• [Your objective]
Repeat the entries word for word. Leave nothing out.

• [Data in this exercise]
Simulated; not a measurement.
{"formula": "MoRuP2", "space_group": "P6_3/mmc", "property": "Mössbauer parameters", "of": {"nucleus": "99Ru"}, "method": {"name": "r²SCAN", "program": "dft", "known_error": "In our tests its isomer shifts missed 11 measured ones by 0.06 mm/s on average, of a range of 1.9."}, "notes": ["The parameters are for atoms at rest. Velocities are for the γ ray of 89.4 keV. The coupling is eQVzz, for the excited level's tabulated quadrupole moment Q of +231 mb (Stone, IAEA, INDC(NDS)-0833, 2021).", "The isomer shift is against Ru metal, from the density at the nucleus by a straight line that is fitted to the measured shifts of 11 sites. Four of those are complex ions, which we calculated in salts of our own choice. We haven't compared this nucleus's calculated couplings with measured ones."], "values": {"sites": {"Ru": {"isomer_shift_mm_per_s": -0.52, "quadrupole_coupling_mm_per_s": 0.11, "Vzz_1e21_V_per_m2": 1.45, "asymmetry": 0, "Vzz_axis": "along c"}}}, "structure": {"cell": {"a": 3.34, "c": 11.811}, "sites": [["Mo", "2b", 0, 0, 0.25], ["Ru", "2a", 0, 0, 0], ["P", "4f", "1/3", "2/3", 0.1211]], "relaxed_in": "r²SCAN", "starting_structure": "a calculated one from the Alexandria database"}, "ground_state": {"method": "r²SCAN", "program": "dft", "energy_above_hull_meV_per_atom": 95, "magnetic_order": "none"}, "notes_on_the_results": {"notes": ["By Löwdin's projections, Ru's d orbitals hold 7.48 electrons, and dxy + dx²−y² − (dxz + dyz)/2 − dz² is +0.31, with z along the axis of Vzz. These counts move charge from anions to cations, so they compare only between sites with like neighbours, and to about 0.03 electron. A positive imbalance makes Vzz more positive, but uneven p orbitals, which aren't counted, often outweigh it."]}, "run_times": {"this_property": ["r²SCAN single point with electric field gradients (8 atoms, 4,032 k-points): 8 s on 16 vCPUs (Intel Xeon).", "r²SCAN single point with electric field gradients (8 atoms, 2,166 k-points): 17 s on 4 vCPUs (Intel Xeon).", "r²SCAN single point (8 atoms, 1,125 k-points): 8 s on 4 vCPUs (AMD EPYC).", "Together these used 3.8 vCPU-minutes."]}}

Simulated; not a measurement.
{"material": "amorphous Si₃₈C₃₂H₃₀ at 2.293 g/cm³", "nominal_atomic_percent": {"C": 32.0, "H": 30.0, "Si": 38.0}, "how_its_cells_were_made": "Learned potentials (NEPs) cooled 6 melts of about 127 atoms (starting temperature 3900 K) at 34 K/ps, at the stated density. Of several coolings of each, the amorphous one of lowest energy was annealed by the learned potential PET-MAD. The amorphous ones were 1 from the NEP fitted to PBEsol. VASP, in r²SCAN+rVV10 without spin, then relaxed each glass's atoms at 0 K. Springs hindered gas molecules from forming while it was hot. The density is an input. So fast a quench leaves far more dangling bonds than a real film has, and the composition may really crystallise or unmix.", "no_result": "Its thermal conductivity was to be calculated by the theory of Allen and Feldman, in r²SCAN+rVV10 by our DFT code. Our mean needs 3 amorphous cells with a value, and it had 1.", "notes_on_the_results": {"remarks": ["5 of the 6 melts ended with crystallites or stacked layers, and are left out."]}, "run_times": ["r²SCAN+rVV10 relaxation, perturbation theory with a field and Allen–Feldman sums in our DFT code (127 atoms): 746 s on 16 vCPUs (AMD EPYC)."]}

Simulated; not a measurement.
{"formula": "Na5AlO4", "space_group": "Pbca", "property": "spin–orbit splittings at the band edges", "method": {"name": "r²SCAN with spin–orbit coupling", "program": "dft", "known_error": "In our tests on 11 semiconductors with no atom heavier than tellurium, r²SCAN's split-off energies were typically 5% under the measured ones (in Carrier and Wei, arXiv:cond-mat/0403409), while its gaps are usually too narrow, and its spin splittings have had only one test against measurement (Sakano et al., arXiv:1205.3005)."}, "notes": ["The bands, and so the gap, were made self-consistent with spin–orbit coupling, with no atom moved.", "The crystal has an inversion, which with time reversal keeps every level twofold, so no band's spins are split.", "Coordinates of k are in the reciprocal axes of the conventional cell.", "The remaining notes are on the crystal's structure and ground state.", "The gap in r²SCAN is typically 20 to 30% too narrow, by our tests."], "caution": "The crystal's structure or ground state is in some doubt; see the notes after the results.", "values": {"r²SCAN_gap_without_the_coupling_eV": 3.24, "r²SCAN_gap_with_the_coupling_eV": 3.24, "valence_top_at": "near k = (0.25, 0, 0)", "conduction_bottom_at": "Γ", "valence_spin_splitting_meV": 0, "valence_spin_splitting_coefficient_α_eV_Å": 0, "conduction_spin_splitting_meV": 0, "conduction_spin_splitting_coefficient_α_eV_Å": 0}, "structure": {"cell": {"a": 5.873, "b": 17.803, "c": 10.083}, "sites": [["Na", "8c", 0.0807, 0.1381, 0.199], ["Na", "8c", 0.0865, 0.5016, 0.1618], ["Na", "8c", 0.0868, 0.0645, 0.9399], ["Na", "8c", 0.1069, 0.7501, 0.0839], ["Na", "8c", 0.1091, 0.6727, 0.8277], ["Al", "8c", 0.1766, 0.1242, 0.4608], ["O", "8c", 0.1239, 0.6197, 0.0474], ["O", "8c", 0.198, 0.5484, 0.3735], ["O", "8c", 0.238, 0.6262, 0.6307], ["O", "8c", 0.2355, 0.7086, 0.3779]], "relaxed_in": "r²SCAN", "starting_structure": "a measured one from the Crystallography Open Database"}, "ground_state": {"method": "r²SCAN", "program": "dft", "energy_above_hull_meV_per_atom": 0, "magnetic_order": "none"}, "notes_on_the_results": {"notes": ["Without the coupling, neither edge is a threefold level that lies clear of the other bands, so no split-off energy is given.", "The remaining notes are on the crystal's structure and ground state.", "Learned potentials relaxed some other structures of this formula and put them higher, and DFT didn't calculate them, so one may still be lower."]}, "run_times": {"this_property": ["r²SCAN+SOC single point with band energies (80 atoms, 12 k-points, with a search for the band edges over many further k-points): 2.1 min on 16 vCPUs (Intel Xeon)."]}}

• [Solution below]
Simulated; not a measurement.
{"formula": "MoRuP2", "space_group": "P6_3/mmc", "property": "Mössbauer parameters", "of": {"nucleus": "99Ru"}, "method": {"name": "r²SCAN", "program": "dft", "known_error": "In our tests its isomer shifts missed 11 measured ones by 0.06 mm/s on average, of a range of 1.9."}, "notes": ["The parameters are for atoms at rest. Velocities are for the γ ray of 89.4 keV. The coupling is eQVzz, for the excited level's tabulated quadrupole moment Q of +231 mb (Stone, IAEA, INDC(NDS)-0833, 2021).", "The isomer shift is against Ru metal, from the density at the nucleus by a straight line that is fitted to the measured shifts of 11 sites. Four of those are complex ions, which we calculated in salts of our own choice. We haven't compared this nucleus's calculated couplings with measured ones."], "values": {"sites": {"Ru": {"isomer_shift_mm_per_s": -0.52, "quadrupole_coupling_mm_per_s": 0.11, "Vzz_1e21_V_per_m2": 1.45, "asymmetry": 0, "Vzz_axis": "along c"}}}, "structure": {"cell": {"a": 3.34, "c": 11.811}, "sites": [["Mo", "2b", 0, 0, 0.25], ["Ru", "2a", 0, 0, 0], ["P", "4f", "1/3", "2/3", 0.1211]], "relaxed_in": "r²SCAN", "starting_structure": "a calculated one from the Alexandria database"}, "ground_state": {"method": "r²SCAN", "program": "dft", "energy_above_hull_meV_per_atom": 95, "magnetic_order": "none"}, "notes_on_the_results": {"notes": ["By Löwdin's projections, Ru's d orbitals hold 7.48 electrons, and dxy + dx²−y² − (dxz + dyz)/2 − dz² is +0.31, with z along the axis of Vzz. These counts move charge from anions to cations, so they compare only between sites with like neighbours, and to about 0.03 electron. A positive imbalance makes Vzz more positive, but uneven p orbitals, which aren't counted, often outweigh it."]}, "run_times": {"this_property": ["r²SCAN single point with electric field gradients (8 atoms, 4,032 k-points): 8 s on 16 vCPUs (Intel Xeon).", "r²SCAN single point with electric field gradients (8 atoms, 2,166 k-points): 17 s on 4 vCPUs (Intel Xeon).", "r²SCAN single point (8 atoms, 1,125 k-points): 8 s on 4 vCPUs (AMD EPYC).", "Together these used 3.8 vCPU-minutes."]}}

Simulated; not a measurement.
{"material": "amorphous Si₃₈C₃₂H₃₀ at 2.293 g/cm³", "nominal_atomic_percent": {"C": 32.0, "H": 30.0, "Si": 38.0}, "how_its_cells_were_made": "Learned potentials (NEPs) cooled 6 melts of about 127 atoms (starting temperature 3900 K) at 34 K/ps, at the stated density. Of several coolings of each, the amorphous one of lowest energy was annealed by the learned potential PET-MAD. The amorphous ones were 1 from the NEP fitted to PBEsol. VASP, in r²SCAN+rVV10 without spin, then relaxed each glass's atoms at 0 K. Springs hindered gas molecules from forming while it was hot. The density is an input. So fast a quench leaves far more dangling bonds than a real film has, and the composition may really crystallise or unmix.", "no_result": "Its thermal conductivity was to be calculated by the theory of Allen and Feldman, in r²SCAN+rVV10 by our DFT code. Our mean needs 3 amorphous cells with a value, and it had 1.", "notes_on_the_results": {"remarks": ["5 of the 6 melts ended with crystallites or stacked layers, and are left out."]}, "run_times": ["r²SCAN+rVV10 relaxation, perturbation theory with a field and Allen–Feldman sums in our DFT code (127 atoms): 746 s on 16 vCPUs (AMD EPYC)."]}

Simulated; not a measurement.
{"formula": "Na5AlO4", "space_group": "Pbca", "property": "spin–orbit splittings at the band edges", "method": {"name": "r²SCAN with spin–orbit coupling", "program": "dft", "known_error": "In our tests on 11 semiconductors with no atom heavier than tellurium, r²SCAN's split-off energies were typically 5% under the measured ones (in Carrier and Wei, arXiv:cond-mat/0403409), while its gaps are usually too narrow, and its spin splittings have had only one test against measurement (Sakano et al., arXiv:1205.3005)."}, "notes": ["The bands, and so the gap, were made self-consistent with spin–orbit coupling, with no atom moved.", "The crystal has an inversion, which with time reversal keeps every level twofold, so no band's spins are split.", "Coordinates of k are in the reciprocal axes of the conventional cell.", "The remaining notes are on the crystal's structure and ground state.", "The gap in r²SCAN is typically 20 to 30% too narrow, by our tests."], "caution": "The crystal's structure or ground state is in some doubt; see the notes after the results.", "values": {"r²SCAN_gap_without_the_coupling_eV": 3.24, "r²SCAN_gap_with_the_coupling_eV": 3.24, "valence_top_at": "near k = (0.25, 0, 0)", "conduction_bottom_at": "Γ", "valence_spin_splitting_meV": 0, "valence_spin_splitting_coefficient_α_eV_Å": 0, "conduction_spin_splitting_meV": 0, "conduction_spin_splitting_coefficient_α_eV_Å": 0}, "structure": {"cell": {"a": 5.873, "b": 17.803, "c": 10.083}, "sites": [["Na", "8c", 0.0807, 0.1381, 0.199], ["Na", "8c", 0.0865, 0.5016, 0.1618], ["Na", "8c", 0.0868, 0.0645, 0.9399], ["Na", "8c", 0.1069, 0.7501, 0.0839], ["Na", "8c", 0.1091, 0.6727, 0.8277], ["Al", "8c", 0.1766, 0.1242, 0.4608], ["O", "8c", 0.1239, 0.6197, 0.0474], ["O", "8c", 0.198, 0.5484, 0.3735], ["O", "8c", 0.238, 0.6262, 0.6307], ["O", "8c", 0.2355, 0.7086, 0.3779]], "relaxed_in": "r²SCAN", "starting_structure": "a measured one from the Crystallography Open Database"}, "ground_state": {"method": "r²SCAN", "program": "dft", "energy_above_hull_meV_per_atom": 0, "magnetic_order": "none"}, "notes_on_the_results": {"notes": ["Without the coupling, neither edge is a threefold level that lies clear of the other bands, so no split-off energy is given.", "The remaining notes are on the crystal's structure and ground state.", "Learned potentials relaxed some other structures of this formula and put them higher, and DFT didn't calculate them, so one may still be lower."]}, "run_times": {"this_property": ["r²SCAN+SOC single point with band energies (80 atoms, 12 k-points, with a search for the band edges over many further k-points): 2.1 min on 16 vCPUs (Intel Xeon)."]}}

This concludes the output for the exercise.